Abstract: We present a survey for metal absorption systems traced by neutral oxygen over $3.2 < z < 6.5$. Our survey uses Keck/ESI and VLT/X-Shooter spectra of 199 QSOs with redshifts up to 6.6. In total we detect 74 O I absorbers, of which 57 are separated from the background QSO by more than 5000 km/s. We use a maximum likelihood approach to fit the distribution of O I $\lambda$1302 equivalent widths in bins of redshift, and from this determine the evolution in number density of absorbers with $W_{1302} > 0.05$ angstroms.

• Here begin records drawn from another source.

Simulation summary

Formula, Case, Functional, Remark, Result
rutile SnO2, Ta_i, r2SCAN with HSE06 band edges, a lower state may be missing; an unsure finite-size correction, "zero-phonon energy for hole capture at a centre of charge +3 1.94 eV; lattice relaxation energy for hole capture by the +3 charge state 0.79 eV; mean phonon energy Eph for capture of a hole by the +3 charge state 58 meV; S (Huang–Rhys, lower bound) for h⁺ capture at q = +3 13.6; classical hole capture barrier (q = +3) 0.42 eV; PL band width W(300 K) for hole capture by the +3 state 0.56 eV"
Mo(CH2CHCH2)Cp(CO)2 adsorbed on Mo(110) precovered with 1.7 (Cp) per nm², 1.75 nm² cell, RPBE//rev-vdW-DF2, the same calculation in rev-vdW-DF2 missed its lab check on clean surfaces; an adsorbed state may be short-lived; it may split as it lands, adsorption energy relative to that on the clean surface (positive = destabilized) 0.62 eV
the aqueous cleavage of the Si-N bond of Si(OH)3-NHCH3 (a cluster model of SiCN) by water, "3 further explicit waters, in pure water, associative path", LC-ωPBE-D3(BJ)/SMD//B3LYP-D4, this method missed its lab check, "G_rel of the reactant complex (RC) at 25 °C, with the infinitely separated reactants set to zero 8.6 kJ/mol; free-energy difference at 25 °C (first intermediate, an adduct, minus separated reactants) 49.1 kJ/mol; ΔG of the second intermediate vs. separated reactants (adduct, 25 °C) -11.6 kJ/mol; relative Gibbs energy of TS3 (Si-N scission, 25 °C, separated reactants = 0) 3.7 kJ/mol; product-complex free energy at 25 °C, referenced to the free reactants -34.9 kJ/mol"
gas-phase reaction HfMeCl3 → HfMeCl2 + Cl, -, a collision-limit estimate on r2SCAN-D4//PBE0-D3(BJ), not checked against measurements, "upper-bound log10 k(p→∞) at 200 °C, with k in s⁻¹ -40.0; upper-bound log10 k(p→∞) at 300 °C, with k in s⁻¹ -29.9; upper-bound log10 k(p→∞) at 400 °C, with k in s⁻¹ -22.9"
Within hybrid DFT (HSE06), the Si⁰–Si³⁺–O diffusion step of silicon at the interface between (110)-oriented silicon and SiO₂ (structural model G, entry 7, 2.42 Å Si–Si separation, 128° Si–O–Si angle) under a strain of -3.0% is found to have a formation energy relative to the atom in crystalline Si of 3.13 eV, an energy change in the hop of 0.02 eV and a migration barrier of 1.68 eV.

the O jump along Si⁰→Si²⁺→O at the SiO₂/Si(001) interface (structure A, entry no. 12, r(Si–Si) = 2.33 Å, θ(Si–O–Si) = 138°) was studied in r²SCAN (VASP, relaxed, cutoff ev: 600, force limit: 0.03, mesh: 4), where its formation energy relative to the atom in crystalline Si equals -0.48 eV.

Within r²SCAN (CP2K, relaxed, arrangements: 3), Ge migration along the O-Si⁴⁺-O path at the Si(110)/SiO₂ interface (model D, around site 8, Si-O-Si angles 127° and 136°) is found to have a formation energy relative to the atom in crystalline Si of 4.16 eV.

Within HSE06 (CP2K, on relaxed structures, arrangements: 5, cutoff ry: 1200, force limit: 0.02), the Si(001)/SiO₂ interface (model B) with P jumping along Si³⁺-O-Si³⁺ bridge no. 6 (Si-O-Si = 137°) is found to have a formation energy relative to the atom in crystalline Si of 3.82 eV.

Within HSE06 (CP2K, on relaxed structures, cutoff ry: 1200, force limit: 0.015), Bi hopping along Si⁰-Si¹⁺-O at a Si(001)/SiO2 interface, model B (entry 66: Si-Si 2.44 Å, Si-O-Si 167°) is found to have a formation energy relative to the atom in crystalline Si of 1.96 eV.

Within HSE06 (CP2K, on relaxed structures, auxiliary basis: admm-tz2p), Sb hopping along Si⁰-Si²⁺-O at a thick Si(001)/SiO2 interface, model C (entry 30: Si-Si 2.33 Å, Si-O-Si 141°) is found to have a formation energy relative to the atom in crystalline Si of 3.34 eV.

Within hybrid DFT (HSE06), the Si⁴⁺–O–Si⁴⁺ diffusion path of sulfur across site 28 (Si–O–Si = 140°) in a-SiO₂ structure A is found to have a formation energy relative to the atom in crystalline Si of 1.65 eV, an energy change in the hop of 0.270 eV and a migration barrier of 0.8 eV.

Within HSE06 (CP2K, on relaxed structures), the Mg hop along O–Sn_Si–O at Si(110)/SiO₂ (model B, site 23, Sn at the Si⁴⁺ position, θ(Si–O–Si) = 139°, 128°) is found to have a formation energy relative to the atom in crystalline Si of -5.92 eV.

We find that the number density does not monotonically increase with decreasing redshift, as would naively be expected from the buildup of metal-enriched circumgalactic gas with time. The number density over $4.9 < z < 5.7$ is a factor of 1.7--4.1 lower (68% confidence) than over $5.7 < z < 6.5$, with a lower value at $z < 5.7$ favored with 99% confidence. This decrease suggests that the fraction of metals in a low-ionization phase is larger at $z \sim 6$ than at lower redshifts. Absorption from highly ionized metals traced by C IV is also weaker in higher-redshift O I systems, supporting this picture. The evolution of O I absorbers implies that metal-enriched circumgalactic gas at $z \sim 6$ is undergoing an ionization transition driven by a strengthening ultraviolet background. This in turn suggests that the reionization of the diffuse intergalactic medium may still be ongoing at or only recently ended by this epoch.